Director: Samuel Bodin

Cast: Lizzy Caplan, Antony Starr, Woody Norman, Cleopatra Coleman

Released: 1st September 2023 (UK cinemas)

When it comes to genre cinema, 2023 has been an uncharacteristically quiet year for theatrical horror. With the Halloween season finally upon us and the impending release of Saw X next month, horror cinema will soon be back in full force – at long last. However, this summer holds one final treat for genre fans: overlooked upon its theatrical release across the pond, Samuel Bodin’s feature debut Cobweb will grace UK cinemas this week, and something’s telling me this modest, moody horror flick will become a fan-favourite in the years to come.

Of course, it all starts in October: Peter (incredibly talented Woody Norman) is a smart loner kid who’s simply trying to get through primary school and its ever-present bullies. His situation at home doesn’t seem to help the case, either, as Peter’s strict parents are largely unsupportive of their child’s mental well-being. When Peter starts hearing strange noises emanating from the walls in the bedroom, his mother (Lizzy Caplan) tries to convince him it’s just the imagination playing tricks on the child – that is, until said “imagination” starts telling Peter to escape the house and its depraved inhabitants.

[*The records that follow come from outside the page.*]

First-principles data

Within PET-OMAD-S (machine-learned potential), a tetragonal Ti₄N₅(100) slab (space group I4/m) (13.2 Å slab) is found to have a specific surface energy of 1.73 J/m^2.
Within PBEsol, RaAg2SiSe4 (space group I222) (remark: doubtful) is found to have a mean electronic dielectric constant ε_∞ of 7.555 and a polarization-averaged long-wavelength refractive index of 2.749.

DFT results

At the GAM level, orthorhombic Ca1 Cd1 Cu4 Si2 Te8 in #38 shows a hole mass (harmonic mean over directions) of 0.233 m_e.
At the DFT (LDA) level, monoclinic Br3 Cs1 Zn1 in #12 (remark: doubtful: it relaxed to a cell whose proportions differ from the given one's by over 8%) shows a hole mass (harmonic mean over directions) of 0.833 m_e, a shear modulus (Hill average) of 7.56 GPa, a Young's modulus (Hill average) of 19.92 GPa, a Poisson's ratio (Hill average) of 0.317 and a longitudinal speed of sound in a polycrystal of 2.461 km/s.
According to MS0, a sheet of ThNAt in P4/nmm (2 layers) has a hole mass (harmonic mean over directions) of 0.369 m_e.
According to DFT (r2SCAN), tetragonal Au2 Hg1 O4 in #88 has a hole mass (harmonic mean over directions) of 1.970 m_e.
formula & system & method & remark & dissociation energy at 0 K [eV] \\
\hline
gas-phase dissociation AlMe2(NEtMe)⁻ → AlMe2⁻ + NEtMe & - & ωB97M-V//ωB97X-D3(BJ) & not checked against measurements; the ion is at best metastable & 2.88 \\
the gas-phase dissociation CrS3⁺ (rearranged) → CrS2⁺ (rearranged) + S & - & ωB97M-V//ωB97X-D3(BJ) & not checked against measurements; unsure, as CCSD(T) disagrees; spin-contaminated & 2.12 \\
the gas-phase dissociation AlCl2(OtBu)⁻ → AlCl(OtBu) + Cl⁻ & - & ωB97M-V//ωB97X-D3(BJ) & not checked against measurements & 2.33 \\
the gas-phase dissociation GeCl2(NHMe2)⁺ → GeCl2⁺ + HNMe2 & - & ωB97M-V//ωB97X-D3(BJ) & not checked against measurements & 2.90 \\
gas-phase dissociation PH2(OEt)⁺ → PH2⁺ + OEt & - & ωB97M-V//ωB97X-D3(BJ) & not checked against measurements; a structure keeps a stray imaginary mode & 4.29 \\
gas-phase dissociation GaMe2F⁻ → GaMe2 + F⁻ & - & ωB97M-V//ωB97X-D3(BJ) & not checked against measurements & 2.63 \\
dissociation of rearranged CF3CH2⁺ into CF3CH and H⁺ in the gas phase & parent molecule: 2,2,2-trifluoroethyl radical & ωB97M-V//ωB97X-D3(BJ) & not checked against measurements & 9.38 \\
gas-phase reaction TeOBr2⁻ → TeBr2⁻ + O & - & ωB97M-V//ωB97X-D3(BJ) & not checked against measurements & 3.55 \\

r2SCAN gives N3Na (C2/m) a total energy with respect to the R-3m structure of -1.73 meV/atom.
r2SCAN predicts that L21 Ni2SnTi has a unit-cell edge length a of 6.070 Å, a mass per unit volume of 8.431 g/cm³ and an average nearest-neighbor distance ⟨d_NN⟩ of 2.629 Å. Measurements on it find a = 6.089 Å (diffraction) and a density of 8.35 g/cm³ (AlCu2Mn type, powder, X-ray density).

Calculated properties

Calculations on hydrogen interstitial in low-density a-InGaZnO4 with a density of 5.24 g cm⁻³ (charge: -1, H–Ga bond: 1.55 Å, nearest O to H: 2.57 Å) with r2SCAN (remark: a learned potential made the glass; this method's wavenumbers just missed their lab check) yield a highest harmonic wavenumber of H of 1946 cm-1 and a Bader charge of H of -0.36 e.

r²SCAN+rVV10 run on a-SiCN:H (39 at.% H, Si₃₆N₂₂C₂₈H₅₄), reaction Si-C + H2 → Si-H + H-C of one molecule with one Si-C bond, at one 1.95 Å bond picked for a low transition state, with the attacked Si bonded to 2 N and 2 C, and the leaving C to 1 H and 3 Si at angles of 85°, 108° and 122° to the bond, with the molecule beside it, before it reacts (remark: the glass is a bond-switching model) finished: Si–C distance for the scissile bond (attacked to departing atom) = 1.95 angstrom, Si(attacked)–H(attacking, from the molecule) distance = 3.91 angstrom, internuclear distance r between the attacking and transferred H atoms of the molecule = 0.75 angstrom, d(C_leaving–H_transferred) = 3.66 angstrom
First-principles data

F4 Ga1 Li1 in Cmmm was studied in rSCAN, where its calculated band gap equals 6.35 eV.
ordered Sr₀.₇₅Ba₀.₂₅S in Pm-3m was studied in HSE06, where its calculated band gap equals 3.23 eV.
Within HSE06, ordered BaZr₀.₅Ti₀.₅N₂ in P4mm (+2.4% biaxial strain in the (001) plane, other dimensions held) is found to have a calculated band gap of 1.99 eV.
Within MS-B86bl, Ag1 Al5 in P1 is found to have a calculated band gap of 0.00 eV.
Within HSE06+D3, Cl1 H1 Te1 Zr1 in R3m is found to have a calculated band gap of 2.24 eV.
Within HSE12s, Ag2 Ga2 Sc1 in I4/mmm (on the lattice of YAg2Ga2) is found to have a calculated band gap of 0.00 eV.
Ca2MgS3 in Cc (on the lattice of Ca2MgSe3) was studied in vdW-DF-cx, where its calculated band gap equals 3.12 eV.
Within SOGGA11-X, Al1 B7 P8 in P3m1 is found to have a calculated band gap of 3.07 eV.
Within HSE06, Ba1 O8 P2 Ti1 in P-3m1 is found to have a calculated band gap of 4.16 eV. When Ba1 O8 P2 Ti1 (phase not stated) is measured, the band gap is 3.8 eV (298 K).
Within HSE06, Ag1 Mg1 Pt4 Sb1 in P4/mmm is found to have a calculated band gap of 0.00 eV.
Within PBEsol, zincblende BeTe is found to have a calculated band gap of 1.84 eV. Experiment gives it a band gap of 2.7 eV (zincblende).
Ag2InGaTe4 in I-4 (at 8 GPa) was studied in r2SCAN, where its calculated band gap equals 1.10 eV. As measured, AgGa0.5In0.5Te2 (alloy, I-42d) has a band gap of 1.16 eV (film, 295 K, optical absorption edge).
LaCuAl2Ga in I4mm (-1.5% biaxial strain in the (001) plane) was studied in LDA, where its calculated band gap equals 0.00 eV.
Within HSE06, Cs4 Cu1 K1 O2 S1 in P4/mmm is found to have a calculated band gap of 2.17 eV.
In1 Pd3 Pt4 in I4/mmm (on the lattice of Pt4Pd3Al) was studied in BEEF-vdW, where its calculated band gap equals 0.00 eV.
Within LC-ωPBE, Bi1 Nb1 O4 in C2/c (-2% biaxial strain in the (001) plane) is found to have a calculated band gap of 8.81 eV. In experiments on unstrained Bi1 Nb1 O4 (phase not stated), the band gap is 2.6 eV.
Within HISS, BaCaSr2Au8 in C2/m is found to have a calculated band gap of 0.00 eV.
Al1 O4 V1 in Cmcm was studied in HSE06, where its calculated band gap equals 4.75 eV.
Within HISS, F6 Li1 Mo1 Rb2 in Fm-3m (on the lattice of K2LiMoF6) is found to have a calculated band gap of 5.56 eV.
Within MS0, Ge1 Sc2 Te1 in R3m is found to have a calculated band gap of 0.00 eV.
Ca2 Cl2 S1 in P-3m1 was studied in CAM-B3LYP, where its calculated band gap equals 7.79 eV.
Within BLYP, Al1 Ni1 Ru1 Sc1 in F-43m is found to have a calculated band gap of 0.00 eV.
Within HSE03, ordered Nb₂CSe₀.₅S₀.₅Te in Cm is found to have a calculated band gap of 0.00 eV.
Within HISS, Co5 Fe4 in I4/mmm (remark: doubtful: the cell isn't fully relaxed) is found to have a calculated band gap of 0.00 eV.
Within HSE06, Al2 Se2 Te1 in I4₁md is found to have a calculated band gap of 3.32 eV.
Within LDA, Ag1 Mg6 Sn1 in P4/mmm (on the lattice of Mg6InSn) is found to have a calculated band gap of 0.00 eV.
Be3 Hg2 Te6 Zn1 in P3m1 was studied in HSE06, where its calculated band gap equals 1.07 eV.
Within HSE06, Ti4IrAu in P4/mmm is found to have a calculated band gap of 0.00 eV.
Within HSE06, Ba2BiTaO6 in R-3 (at 15 GPa) is found to have a calculated band gap of 3.28 eV. Measurements on Ba2BiTaO6 (R-3) find a band gap of 3.2 eV (film, 40 nm, optical absorption).
Within HSE06, ordered Zn₀.₂₅Mg₀.₇₅S₀.₇₅Se₀.₂₅ in R3m (on the lattice of CdMg3S3Se) is found to have a calculated band gap of 3.07 eV.
3R-GaSe (+1% uniaxial strain along [1-100]) was studied in DD-r²SCANH, where its calculated band gap equals 2.12 eV. When unstrained GaSe (R3m) is measured, the band gap is 2.1 eV (Photoluminescence).
Se1 Zn1 in R3m was studied in PBEsol+U, where its calculated band gap equals 1.34 eV. Measurements on Se1 Zn1 (cubic, F-43m) find a band gap of 2.67 eV (300 K).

First-principles data

PrRhI (space group P-3m1)
functional: r2SCAN+D4
calculated density: 6.58 g/cm³
ΔE vs. competing phases: -17 meV/atom
N(EF): 0.12 per eV per atom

ZrSi2 (zirconium disilicide) (Cmcm, No. 63), (110) surface, film thickness 14.3 Å by DFT (PBEsol) → surface energy 2.0 J m-2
## NbAs in P4$_2$mc
GGA-PBEsol results
net magnetic moment: 0.00 μB/atom

## BaRh2Al2 in I4/mmm
GGA-PBEsol results
formation energy: -0.58 eV/atom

DFT results

According to DFT-PBE, Hf₅N₅O₂ [C2/m] (+1.6% biaxial strain in (001), no Poisson relaxation) has a mean nearest-neighbour distance of 2.192 Å, a minimum distance from Hf to its nearest neighbors of 2.126 Å and a distance from Hf to its farthest first-shell neighbor of 2.384 Å. According to DFT-r2SCAN, YTiFe₄ [F-43m] (lattice parameters set to YHfFe₄ values) (remark: doubtful) has a density of states N(E) averaged over approximately E_F ± 0.2 eV of 0.367 states/eV per atom, a spin polarisation of the electronic states near the Fermi level of -28.71 % and a max. atomic spin moment m_s of 2.467 μB. At the DFT-PBE level, sinoite (Si₂N₂O) (-2% [100] uniaxial strain) (remark: without LO-TO splitting) shows a highest optical phonon frequency at Γ of 1069 cm^-1. According to PBEsol+SOC, Ge₅Sn₇ [P3m1] (remark: doubtful: it includes the strain energy of another functional's geometry) has a ΔE_f of 0.09 eV/atom.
1. TaV2S6, sheet: PBEsol (remark: doubtful: the cell and its end members may not have kept one structure) ΔE_mix vs. isostructural 2D TaS2 and 2D VS2 6.372 meV atom⁻¹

Computed values

In2PSb in P3m1, trigonal; LDA (remark: doubtful: it includes the strain energy of another functional's geometry); formation energy -0.06 eV per atom
RuCo4Si10 in C2/m, monoclinic; PBE; formation energy -0.42 eV per atom
SiGe in P3m1, trigonal; PBE; formation energy 0.03 eV per atom
NaLaHf2O6 in Amm2; PBEsol; formation energy -3.26 eV per atom
chalcopyrite copper gallium sulfide, starting from the monoclinic Cc structure; r2SCAN; formation energy -0.73 eV per atom
K3NiFeO4 in Cmcm; PBE+U; formation energy -1.48 eV per atom
TaMoN2 in P4/mmm; SCAN (remark: doubtful: it includes the strain energy of another functional's geometry); formation energy -0.52 eV per atom
TaNbN2 in P-6, hexagonal; PBE; formation energy -1.17 eV per atom
BAlAsSb in Pmm2, orthorhombic; PET-OMat-S (machine-learned potential); formation energy 0.16 eV per atom
Sr2HfTiO6 in Amm2, orthorhombic, initial space group Cm; r2SCAN; formation energy -3.52 eV per atom
InGaAl2O6 in Cm, monoclinic; SevenNet-0+D3(BJ) (machine-learned potential); formation energy -2.34 eV per atom
GaAl2PAs2 in I-4m2; LDA; formation energy -0.46 eV per atom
Computed values

Q: What does LDA give for A15 IrTi₃?
A: The volume is 14.8 Å³/atom.
In experiments on IrTi3 (Pm-3n), the volume is 15.64 Å³/atom (diffraction).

Simulation summary

With HSE06 with spin–orbit coupling, we obtain for electrons in ZnO2 [Pa-3] a Seebeck coefficient S at T = 600 K and doping concentration 1e+18 cm⁻³ of -813 uV/K, a Seebeck coefficient S at T = 600 K and doping concentration 1e+19 cm⁻³ of -615 uV/K, a Seebeck coefficient S at T = 600 K and doping concentration 1e+20 cm⁻³ of -416 uV/K and a Seebeck coefficient S at T = 600 K and doping concentration 1e+21 cm⁻³ of -216 uV/K.
Calculations on p-type carriers in BaAg₂SiSe₂S₂ [C2, #5] with HSE06 with spin–orbit coupling yield a Seebeck coefficient S at T = 600 K and doping concentration 1e+18 cm⁻³ of 470 uV/K, a Seebeck coefficient S at T = 600 K and doping concentration 1e+19 cm⁻³ of 276 uV/K and a Seebeck coefficient S at T = 600 K and doping concentration 1e+20 cm⁻³ of 109 uV/K.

First impressions may often be deceiving, which is most definitely the case with Cobweb: the potential premise of “abusive parents are secretly monstrous creatures” sure sounds like a recipe for yet another “elevated horror” exercise, but this one is an entirely different beast altogether. If you’re familiar with Samuel Bodin’s previous genre effort, the mercilessly frightening Netflix series Marianne, you’d know that his priorities lie in the moment-to-moment spooks and dense, atmospheric terror. For his first feature, Bodin chose to adapt the infamous Black List screenplay by Chris Thomas Devlin (the writer behind the perplexingly fantastic Texas Chainsaw Massacre), and it’s evident the director opted for a much more streamlined genre effort in lieu of trendy Social Issue horror.

As is the case with other debut films, Bodin borrows heavily from genre masters: shadows of Craven, Blatty, and even Wan are all over this work, although Bodin has enough formal expertise to craft his unique urban gothic rendition of the classic “creaky haunted house” aesthetic. Creaky floorboards, decaying walls, rotten pumpkins in the garden – it all feels surprisingly textured and delightfully sinister in places where the narrative stumbles ever so slightly. Cobweb relies on its meticulously staged scares and subtle formal touches that elevate it above most studio horror peers.

Having read the original screenplay, it’s curious to see just how much the film has changed since the draft, dating all the way back to 2018. While the story we see on screen retained much of its R-rated viciousness, the tone of the narrative has largely been altered towards Stephen King-like fantasy, rendered through genre cinema of the 2020s. For better or worse, Cobweb may just be the definitive studio horror film this year: a creepy, unambitious horror ride that will surely be a mainstay at repertory cinemas and horror-themed sleepovers.